If fully exploited, the current visa rules could ensure that the EU remains an attractive destination for more tourists/third country nationals, while at the same time boosting EU's economic activity and job creation. Indeed, tourism has a considerable impact on the economy as a whole, through spending in accommodation, food and drink, transport, entertainment, shopping, etc.
"Given the current economic downturn we should strive to increase tourist flows to Europe while continuing to ensure the security of our borders'' said the Commissioner for Home Affairs Cecilia Malmström. ''Facilitating opportunities for legitimate travellers, who do not pose a security risk, to visit Europe can only reinforce our position as the world's number one tourist destination, a most welcome achievement for our economy", she added.
"Tourism and travel facilitation have always been high on my agenda. I am very pleased that the excellent cooperation between Commissioner Malmström's services and mine are bearing fruit.
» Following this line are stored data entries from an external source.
At the ML-r²SCAN+rVV10 level, Cd₂H₂₁C₂₈S₃N₂₂O (P1̄) shows a predicted least direct gap of 1.77 eV. According to ML-r2SCAN, ZnLa₂Ge (Pmmn) has a predicted band gap with spin-orbit coupling of 0.00 eV. At the ML-r²SCAN and HSE06 level, RaCu2(PaO4)2 (P21/c) shows a strongest infrared line's intensity of 1918 km/mol. At the ML-r2SCAN level, CaZn₄O₅ (P3m1) shows a largest shear d of 28.1 pC/N. At the ML-r²SCAN+rVV10 shifted to the HSE06 gap level, Se10H7I2NO (C2) shows an onset of direct absorption at 1 per μm of 2.19 eV. According to ML-HSE06, K₄HfTe₄ (P2₁/c) has a predicted least direct gap of 3.05 eV. At the ML-r2SCAN level, SrAlGeH (P3m1) shows an electron mass (along c) of 0.90 m_e. According to ML-r²SCAN with HSE06 band edges, a NbIr₃/SiGe(001) stack (remark: this method failed a lab check) has a hole barrier of 0.31 eV. According to ML-r²SCAN shifted to the HSE06 gap, CaC₄O₂F₂ (P2/c) has a refractive index at 589 nm of 1.76. At the ML-r²SCAN+rVV10 shifted to the HSE06 gap level, GdSbI6 (C2) shows an efficiency of an ideal solar cell 0.5 μm thick by direct absorption of 3.3 %. According to ML-r2SCAN, MgFeRhP₂ (I4̄m2) has a longitudinal sound speed of 6.16 km/s. At the ML-r²SCAN+U level, NiNb₂Ti₃(PO₄)₆ (P1) shows a Young's modulus of 136 GPa. According to ML-r2SCAN, CaYAgAu (F-43m) has a longitudinal sound speed of 3.59 km/s. At the ML-r²SCAN+U shifted to the HSE06 gap level, ThV₂CrFeO₈ (P6₃/mmc) shows a refractive index at long wavelengths of 2.35. At the ML-r2SCAN level, Y₅ScSi₂C₂ (Immm) shows an interband ε2 (2 eV) of 15.7. According to ML-r2SCAN, Sr₄Li₈Sn₃Ge (P2/m) has an absorption of a small sphere in water (400 to 700 nm) of 16.2 μm²/μm³.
Properties predicted by machine learning for materials that may not exist (not first-principles results).

Ra2ScOsO6 in Fm-3m was studied in ML-r2SCAN, where its paramagnetic Curie temperature θ_p equals -409 K.
Within ML-r2SCAN+U, CrGeSbO6 in P42nm is found to have a predicted E_g (direct) of 2.50 eV.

ML estimates for real and hypothetical materials (not first-principles results)

Ni$_{3}$Zn on an a-Al$_{2}$O$_{3}$ substrate was studied in ML-r2SCAN (remark: a learned potential made the glass), where its unrelaxed interfacial separation energy per unit area equals 1.28 J m-2.
CaTl on an a-SiO$_{2}$ substrate was studied in ML-r2SCAN (remark: a learned potential made the glass), where its unrelaxed interfacial separation energy per unit area equals 1.92 J m-2.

Approximate values from a learned model for real and hypothetical materials (not first-principles results):

At the ML-r2SCAN level, Rb2Co3Zn [R-3m] shows a mean imaginary part of the interband dielectric function from 800 to 2500 nm of 17.9.
At the ML-r2SCAN level, ZnRh4SrSc2 [R-3m] shows a mean imaginary part of the interband dielectric function from 800 to 2500 nm of 37.5.
According to ML-r2SCAN, ordered CaSn2Ge0.5Si0.5 [P-3m1] has a mean imaginary part of the interband dielectric function from 800 to 2500 nm of 24.0.
According to ML-r2SCAN, Ru6Sn8Cu2La [Pca21] has a mean imaginary part of the interband dielectric function from 800 to 2500 nm of 20.9.
According to ML-r2SCAN, Fe2TiHfBa [I-4m2] has a mean imaginary part of the interband dielectric function from 800 to 2500 nm of 31.0.
At the ML-r2SCAN level, AuSc4TeS2 [P2/m] shows a mean imaginary part of the interband dielectric function from 800 to 2500 nm of 26.2.
According to ML-r2SCAN, Zn2Ho [P6/mmm] has a mean imaginary part of the interband dielectric function from 800 to 2500 nm of 24.3.
According to ML-r2SCAN, Zr10Ru10C19 [Cm] has a mean imaginary part of the interband dielectric function from 800 to 2500 nm of 28.3.
At the ML-r2SCAN level, ScZr6Tb2As9 [P63mc] shows a mean imaginary part of the interband dielectric function from 800 to 2500 nm of 22.6.
According to ML-r2SCAN, Mo3Nb4Ti [Pmmm] has a mean imaginary part of the interband dielectric function from 800 to 2500 nm of 51.8.
According to ML-r2SCAN, Pd5Mn [Cmmm] has a mean imaginary part of the interband dielectric function from 800 to 2500 nm of 41.5.
According to ML-r2SCAN, TiPtZnIn [F-43m] has a mean imaginary part of the interband dielectric function from 800 to 2500 nm of 19.4.
At the ML-r2SCAN level, nickel triphosphide [Fm-3m] shows a mean imaginary part of the interband dielectric function from 800 to 2500 nm of 29.5.
At the ML-r2SCAN level, RhAg3 [Pnma] shows a mean imaginary part of the interband dielectric function from 800 to 2500 nm of 48.3.
According to ML-r2SCAN, Al3AgLa4 [P4/mmm] has a mean imaginary part of the interband dielectric function from 800 to 2500 nm of 37.9.
According to ML-r²SCAN+rVV10, PtCoS [P4/nmm] has a mean imaginary part of the interband dielectric function from 800 to 2500 nm of 30.1.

Learned estimates of DFT results for materials that may not exist (not calculations)

Compound	Space group	System	Method	Remark	Result
CaTaZnInS6	P1	-	ML-r²SCAN+U	without LO-TO splitting	highest Γ-point phonon frequency 401 1/cm
tetragonal ordered In₀.₅Al₀.₅P	P4̄m2, No. 115	Sn_In center	ML-r²SCAN with HSE06 band edges	further charges may be stable	ε(0/-) − E_v 2.18 eV
amorphous 44.6ZrO₂-21.7Y₂O₃-28GeO₂-5.7Al₂O₃ (mol%)	-	-	ML-r²SCAN+rVV10	a learned potential made the glass	energy of formation -3.27 eV per atom
RuSb contact on SiGe(110)	-	-	ML-r²SCAN	-	interfacial energy per unit area (γ_int) 0.11 J m⁻²
rhombohedral Fe₈YZr₃	R3m, No. 160	-	ML-r²SCAN	-	ħω_p (r²SCAN) 3.11 eV
rhombohedral La₄O₁₂Ti₃	R32, No. 155	T = 300 K	ML-r²SCAN	-	lattice thermal conductivity without isotope scattering 1.99 W/mK
TiCo2 on Ge(001)	-	-	ML-r²SCAN with HSE06 band edges	this method failed a lab check	φ_Bn 0.46 eV
Zn6Ga2O	P21/c	-	ML-r²SCAN	-	plasma frequency 5.03 eV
Approximate values from a learned model for possibly hypothetical materials

a-Mg19.8Ge9.9W6.9Zn1.5O61.8 by ML-r2SCAN with HSE06's shift (remark: a learned potential made the glass; this method failed a lab check) → predicted Tauc gap 4.53 eV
ZnTe0.5Se0.5–InP heterointerface, pseudomorphic on InP(001)
functional: ML-HSE06 + SOC
remark: this method failed a lab check
hole barrier from the first layer into the second: 0.1 eV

Estimates, from a fitted model

Each compound, then its ML-estimated band gap [electron-volts]
MgSiNiO4 (Pnma) is 5.01
Li2GeS3 is 3.26
Al0.97Bi0.03VO4 is 3.14
AgGa5S8 is 2.89
Tl0.2In2SiAg1.8Se6 is 1.74
CsGeF3 is 5.20
C5H5Cl0.6F0.4O is 3.87
Cd0.3Ga0.7As0.27S0.73 is 2.13
Cs4BeCl6 is 7.30
MnSiO4 is 2.16
Pb0.933Ni0.067O is 2.10
TiS1.5Se0.5 (Pa-3) is 0.46
SmTlSe2 is 1.48
LaAgO2 is 3.60
Ga0.68In0.32As0.23Sb0.77 is 0.48
Cs0.97Rb0.03Tl0.84Br3 is 1.98
SrSbO2I is 3.23
K2Pd0.9Pt0.1C2 (P-3m1) is 2.38
Ga0.1In0.9P0.17As0.83 is 0.66
KTbSnSe4 is 1.84
Sb2AgI7 is 1.87
AgScTe4Ti is 0.05
CaZrO0.1S2.9 is 2.15
Gd2Ti2Te2O5 is 0.50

Predictions of a model fitted to DFT for real and hypothetical materials:

With ML-r²SCAN+rVV10 with HSE06 band edges, we obtain for the rutile-type IrO$_{2}$ (110)/tetragonal PrOBr (001) contact (remark: this method failed a lab check; 4f levels left out) an E$_{c}$ − E$_{F}$ at the interface of 3.14 eV. Calculations on Lu2HfZnGa7 in P-3m1 with ML-r2SCAN yield a bulk modulus of 92 GPa. With ML-r2SCAN, we obtain for a dilute solid solution of calcium in bcc W a heat of solution ΔH$_{sol}$ from the pure element of 3.91 eV. Calculations on PtInIr2 in Cmce with ML-r2SCAN yield an estimated energy band gap of 0.00 eV.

I consider this Communication a milestone, in that the Commission officially recognises the importance of taking economic considerations into account when adopting decisions on visa policy", said European Commission Vice President Antonio Tajani.
Figures show that the number of visas issued has increased significantly in recent years and that visa refusals remain low. Around 460 000 Schengen visas were issued in India in 2011; the number was 340 000 in 2007. Also the number of visas issued in China significantly increased: 560 000 visas in 2008, compared to 1 026 000 in 2011. In Russia around 5 152 000 visas were issued in 2011, compared to 3 500 000 in 2007.
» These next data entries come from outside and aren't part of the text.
| Crystal | Symmetry | System | Theory | Remark | Result |
|---|---|---|---|---|---|
| interface of LaAlO₃ with KTaO₃ on a (001) K₀.₅Ag₀.₅Ta₀.₂₅Sb₀.₇₅O₃ substrate | - | - | an ML model of a dielectric-dependent hybrid with spin–orbit coupling | this method failed a lab check | E_v(LaAlO₃) - E_v(KTaO₃) 0.24 eV |
| La8Co3Ni2 | C2/m | Co and Ni on each other's sites, charge: 0 | ML-r2SCAN | - | total energy change on exchanging the positions of two nearby atoms -0.07 eV |
| amorphous Ge22Se54S24 | - | - | ML-r2SCAN | a learned potential made the glass | DC dielectric constant 6.78 |
| HfSn₃O₉ | Cc, #9 | - | ML-r2SCAN+U and HSE06 | - | static k value 13.3 |
| InAs0.8125P0.1875/In0.9375Ga0.0625As0.6875P0.3125 on InAs(001) | - | - | ML-HSE06 with spin–orbit coupling | this method failed a lab check | E_c(In₀.₉₃₇₅Ga₀.₀₆₂₅As₀.₆₈₇₅P₀.₃₁₂₅) - E_c(InAs₀.₈₁₂₅P₀.₁₈₇₅) 0.05 eV |
| CaTiO₃ (001)/TiS₂ (0001) interface | - | - | ML-r2SCAN+rVV10 with HSE06 band edges | - | E_v(CaTiO₃) - E_v(TiS₂) -1.27 eV |
| amorphous Se67La33 oxynitride with 6% N | - | - | ML-r2SCAN | a learned potential made the glass | E_form -2.11 eV atom⁻¹ |
| Tl₇Cd₃RhBr₃Cl₁₅ | C2/c, #15 | - | ML-r2SCAN | - | modulus of rigidity 8.7 GPa |
| amorphous Co₆₀N₄₀ | - | - | ML-r2SCAN | a learned potential made the glass | density 6.74 g/cc |
| Ti | P6₃/mmc, #194 | Nb as a dilute alloying solute | ML-r2SCAN | - | heat of solution ΔH_sol from the pure element 0.39 eV |
| YScTe₂SeS | P1, #1 | - | ML-r2SCAN | - | formation enthalpy -1.57 eV atom⁻¹ |
| Pm-3m VRh3(100) on Pnma BaCu2Se2(001) | - | - | ML-r2SCAN+rVV10 with HSE06 band edges | this method failed a lab check | n-type Schottky barrier height 1.03 eV |
| Ni₄Be₃Ge | P4/mmm, #123 | (102)-oriented surface | ML-r2SCAN | - | work function Φ 4.84 eV |
| Cs₂NaCaInS₄ | P1̄, #2 | (101̄)-oriented surface | ML-r2SCAN+rVV10 | - | ionization potential 3.99 eV |
| amorphous HfO₂-Ga₂O₃-TiO₂ (molar ratio 64.9:29.9:5.2) | - | - | ML-r2SCAN+rVV10 | a learned potential made the glass | Young's modulus 130 GPa |
| amorphous SnO₂-Ga₂O₃-GeO₂-In₂O₃ (molar ratio 67.1:10:15.3:7.6) | - | - | ML-r2SCAN+rVV10 | a learned potential made the glass | Young's modulus 119 GPa |
| a-Zr₀.₇Y₀.₃O₁.₈₅/GaN | - | - | ML-r2SCAN with hybrid band edges | a learned potential made the glass; this method failed a lab check | conduction-edge offset (barrier for electrons) 1.40 eV |
| CoLa on amorphous ZrO2 | - | - | ML-r2SCAN | a learned potential made the glass; this method failed a lab check | effective work function 3.55 eV |
| Sr₃CaSn₂S₈ | P6₃/mcm, #193 | - | ML-r2SCAN+rVV10 | without LO-TO splitting | highest phonon wavenumber at q = 0 (without LO–TO splitting) 382 1/cm |
| amorphous SnO₂-Ga₂O₃-Al₂O₃-SiO₂ (molar ratio 51.9:15.6:14.3:18.2) | - | - | ML-r2SCAN+rVV10 | a learned potential made the glass | density 5.06 g/cc |
| Ca₄TiPb₃Si₄O₂₀ | P1̄, #2 | - | ML-PBE0 | without LO-TO splitting | highest phonon wavenumber at q = 0 (without LO–TO splitting) 1003 1/cm |
| Zr4Ga3Ge | Imm2 | (010) surface | ML-r2SCAN+rVV10 | - | surface energy per unit area 1.87 J m-2 |
| ZnRh₂O₆ | P3̄1m, #162 | (0001)-oriented surface | ML-r2SCAN | - | surface energy per unit area 0.58 J m-2 |
| K₂CuP | Cmcm, #63 | interstitial Cu (Cuᵢ) diffusion, ion charge: 1, path: the easiest | ML-HSE06 on a learned potential's paths | - | migration energy 0.39 eV |
| Cs₄Pb₈Sn | I4mm, #107 | - | ML-r2SCAN+rVV10 | - | bulk modulus 12.8 GPa |
| GaCo₂IrPt₁₈Rh₂ | P4/mmm, #123 | - | ML-r2SCAN | - | estimated bandgap 0.00 eV |
| Ca₃Y₂Sb₄ | P2₁, #4 | - | ML-r2SCAN | - | formation enthalpy -1.28 eV atom⁻¹ |
| Cu₂SiSeS₂ | Imm2, #44 | H interstitial defect (Hᵢ), Δμ at the growth limit of lowest defect ΔH_f | ML-r2SCAN with HSE06 band edges | further charges may be stable | E_form (E_F at midgap) 1.74 eV |
| Pd(001) on Mo2N(100) (anti-anatase structure) | - | - | ML-r2SCAN+rVV10 | this method failed a lab check | work of separation W_sep 3.79 J m-2 |
| LiMo2O5(AsO4) | C2/c | - | ML-HSE06 | - | estimated bandgap 3.91 eV |
| interface of Ga₀.₀₆₂₅In₀.₉₃₇₅P with Cd₀.₃₇₅Hg₀.₆₂₅S on a (110) InP substrate | - | - | ML-HSE06 with spin–orbit coupling | this method failed a lab check | E_v(In₀.₉₃₇₅Ga₀.₀₆₂₅P) - E_v(Hg₀.₆₂₅Cd₀.₃₇₅S) 0.33 eV |
| amorphous Fe₆₅La₁₈P₁₂Y₅ | - | - | ML-r2SCAN | a learned potential made the glass | E_form -0.14 eV atom⁻¹ |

Yet more could be done to increase tourism flows from those countries presenting a high tourist generating potential as well as a growing purchasing power.
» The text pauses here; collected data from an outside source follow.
compound	symmetry	system	method	remark	result
zinc blende OZn	-	Al<sub>Zn</sub> center, optimal growth conditions for forming the defect	ML-r2SCAN with HSE06 band edges	further charges may be stable	defect formation energy with E<sub>F</sub> halfway between the VBM and CBM -1.1 eV
amorphous Zr0.7Sr0.3O1.7 on SiGe	-	-	ML-r2SCAN with hybrid band edges	a learned potential made the glass; this method failed a lab check	conduction band offset (CBO, Zr<sub>0.7</sub>Sr<sub>0.3</sub>O<sub>1.7</sub> relative to SiGe) 1.9 eV
orthorhombic perovskite InO<sub>3</sub>Y	-	O<sub>i</sub> center	ML-HSE06 hybrid DFT	further charges may be stable	charge-state transition level (+1/0) referenced to the VBM 0.7 eV
rhombohedral Hf<sub>2</sub>NTi	R-3m, no. 166	Vac<sub>N</sub><sup>0</sup> center, N-rich regime	ML-r2SCAN meta-GGA	-	ΔE<sub>f</sub> 4.3 eV
rhombohedral LaNaSe<sub>2</sub>	R-3m, no. 166	-	ML-r2SCAN and r2SCAN+rVV10	-	static ε<sub>r</sub> 14
orthorhombic Ni<sub>6</sub>Pd<sub>6</sub>Y	Immm, no. 71	-	ML-r2SCAN meta-GGA	-	ω<sub>p</sub> 3.8 eV
monoclinic GaInO<sub>5</sub>Sr<sub>2</sub>	P2<sub>1</sub>/c, no. 14	-	ML-r2SCAN meta-GGA	-	E<sub>form</sub> -2.5 eV per atom
triclinic AlNO<sub>4</sub>	P-1, no. 2	-	ML-r2SCAN+U+rVV10, with HSE06's ε∞	-	static ε<sub>r</sub> 5.0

formula, symmetry, system, functional, remark, result
C6H15N3O7, P21, "neutral oxygen vacancy (V_O), oxygen-rich environment", ML-DFT-r2SCAN, -, formation energy 2.39 eV
Sr2YbTaO6, P21/c, -, "ML-r2SCAN, quasi-harmonic to first order", -, r2SCAN-calculated average linear thermal expansivity at T = 300 K 7.7 ppm/K
"Gd3GaO6(110)/Cu(111), coincidence cell 3", -, -, ML-r2SCAN+rVV10, this method failed a lab check, work of separation 1.23 J/m2
Ra4Zn3HgSe8, P-1, -, ML-r2SCAN+rVV10, -, effective mass of holes 1.49 m_0
β-Al0.5In0.25Ga1.25O3/β-Al1.25In0.25Ga0.5O3 heterostructure on β-Al0.5Ga1.5O3(−201), -, -, an ML model of a dielectric-dependent hybrid + SOC, this method failed a lab check, conduction-band offset (β-Al1.25In0.25Ga0.5O3 minus β-Al0.5In0.25Ga1.25O3) 0.51 eV
Al0.25Ga0.75As0.0625Sb0.9375/Al0.375Ga0.625As0.375Sb0.625 on ZnS0.9375Te0.0625(110), -, -, ML-HSE06 + SOC, this method failed a lab check, valence-band offset (Al0.25Ga0.75As0.0625Sb0.9375 minus Al0.375Ga0.625As0.375Sb0.625) 0.36 eV
Y5Ni8B8, C2/c, (20-1) surface, ML-DFT-r2SCAN, -, workfunction 3.29 eV
La3Al2Bi3O12, Cmc21, -, ML-r2SCANh, -, high-frequency dielectric constant 4.54
CsS(101)/Li3NbO4(100), -, -, ML-r2SCAN+rVV10, this method failed a lab check, work of separation 0.35 J/m2
Ca2NiIrCl6, P21/c, "Ir_Ni + Ni_Ir antisite pair, charge: 0", ML-r2SCAN+U, -, site-exchange energy for two neighboring atoms 1.36 eV
Ca7HgNb16O32, Cm, -, ML-DFT-r2SCAN, -, r2SCAN high-frequency relative permittivity 7.64
Ti(0001) on NaF(110) (rock salt structure), -, -, ML-r2SCAN+rVV10 with HSE06 band edges, -, electron injection barrier 1.56 eV
CsCN (cesium cyanide), R3m, (01-12) slab, ML-DFT-r2SCAN, -, VBM depth below vacuum 5.81 eV
amorphous Ge41In14Se23Te22, -, -, ML-r2SCAN+rVV10, a learned potential made the glass, formation energy E_f -0.10 eV per atom
Se6PdZn2, R-3m, -, ML-DFT-r2SCAN, -, formation enthalpy -0.32 eV per atom
YAgTe2, P-421m, -, ML-DFT-HSE06, -, high-frequency dielectric constant 9.1
Au(111)–WSSe monolayer (Se side down) interface, -, -, ML-r2SCAN+rVV10, -, unrelaxed work of separation W_sep 0.60 J/m2
amorphous Si69Ti21Sc10 oxide, -, -, ML-DFT-r2SCAN, a learned potential made the glass, estimated electronic gap counting tail states 3.40 eV
GaP(110)/In6WO12(0001) heterostructure, -, -, ML-r2SCAN+rVV10 with HSE06 band edges, -, valence-band offset (GaP minus In6WO12) 2.69 eV
BaHgSe2, Pmc21, barium-site lanthanum (La_Ba), ML-DD-RSH-CAM, further charges may be stable, (0/+1) thermodynamic transition level above the valence band edge 1.82 eV
C4H5ClN2O4, P3m1, -, ML-r2SCAN+rVV10, -, G-modulus 9.4 GPa
Tl2Ni2(SO4)3, P213, -, ML-r2SCAN+U, -, effective mass of holes 13.3 m_0
ZrAl3(001)/Fe(110), -, -, ML-r2SCAN+rVV10, this method failed a lab check, work of separation 3.99 J/m2
Ti14Zn30AgPd2(012) slab, Immm, -, ML-DFT-r2SCAN, -, workfunction 4.20 eV
30.2Ga2O3·28.6In2O3·41.3ZnO glass, -, -, ML-r2SCAN+rVV10, a learned potential made the glass, modulus of elasticity 105 GPa
LuAu2ScS4, Pmc21, -, ML-r2SCANh, -, high-frequency dielectric constant 6.77
TaN(11−20) (ε-TaN type) covered by NiAl(110), -, -, ML-r2SCAN+rVV10, this method failed a lab check, work of separation 1.99 J/m2
amorphous Si90Sn6B4 oxide, -, -, ML-DFT-r2SCAN, a learned potential made the glass, static dielectric constant 4.09
LaAlS3, P21/c, "lanthanum-site magnesium (Mg_La), in the growth environment that most promotes this defect", ML-r2SCAN with HSE06 band edges, further charges may be stable, midgap formation energy 0.80 eV
Ga5Bi(10-11) slab, P-62m, -, ML-r2SCAN+rVV10, -, surface formation energy 0.48 J/m2
La8ScGa3Ag2Au2, Cmcm, -, ML-DFT-r2SCAN, -, formation enthalpy -0.51 eV per atom
Y2Si2O7, P21/m, "V on Y's site, in the growth that favours it most", ML-r2SCAN with HSE06 band edges, further charges may be stable, midgap formation energy 1.21 eV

Improving travel facilitations
A lot can be achieved already under existing visa rules and many obstacles can be removed by a correct implementation of the Visa Code by Member States' consulates. In particular, consulates should enforce the 15 days deadline for granting an appointment, the 15 days deadline for a decision on the visa application, the availability of application forms in the language of the host country and they should also assess the possibility to issue multiple entry visas.
In a long term perspective, possible changes of the current visa rules could also be explored, including:
- Streamlining and shortening the procedures (reconsidering all steps of the procedure including lodging of the visa application by intermediaries/travel agencies, and prior consultation);
- Clarifying the definition of the competent consulate for processing the visa application;
- Simplifying the application form;
- Simplifying/clarifying the requirements for supporting documents;
- Clarifying the rules on visa fee waivers;
- Clarifying the rules on the issuing of multiple entry visas;
- Improving consular organisation and cooperation, e.g. by redefining the legal framework for Common Application Centres, facilitating the establishment of such centres and their functioning;
Enhancing Local Schengen Cooperation (harmonising visa practices in the Schengen countries), in order to make it more efficient.
Moreover, technological developments should also be taken into account. For instance, the Commission will soon put forward legislative proposals on 'Smart Borders' (see the 2011 Communication: IP/11/1234 and MEMO/11/728) meant to ensure smoother travel flows at EU's external borders.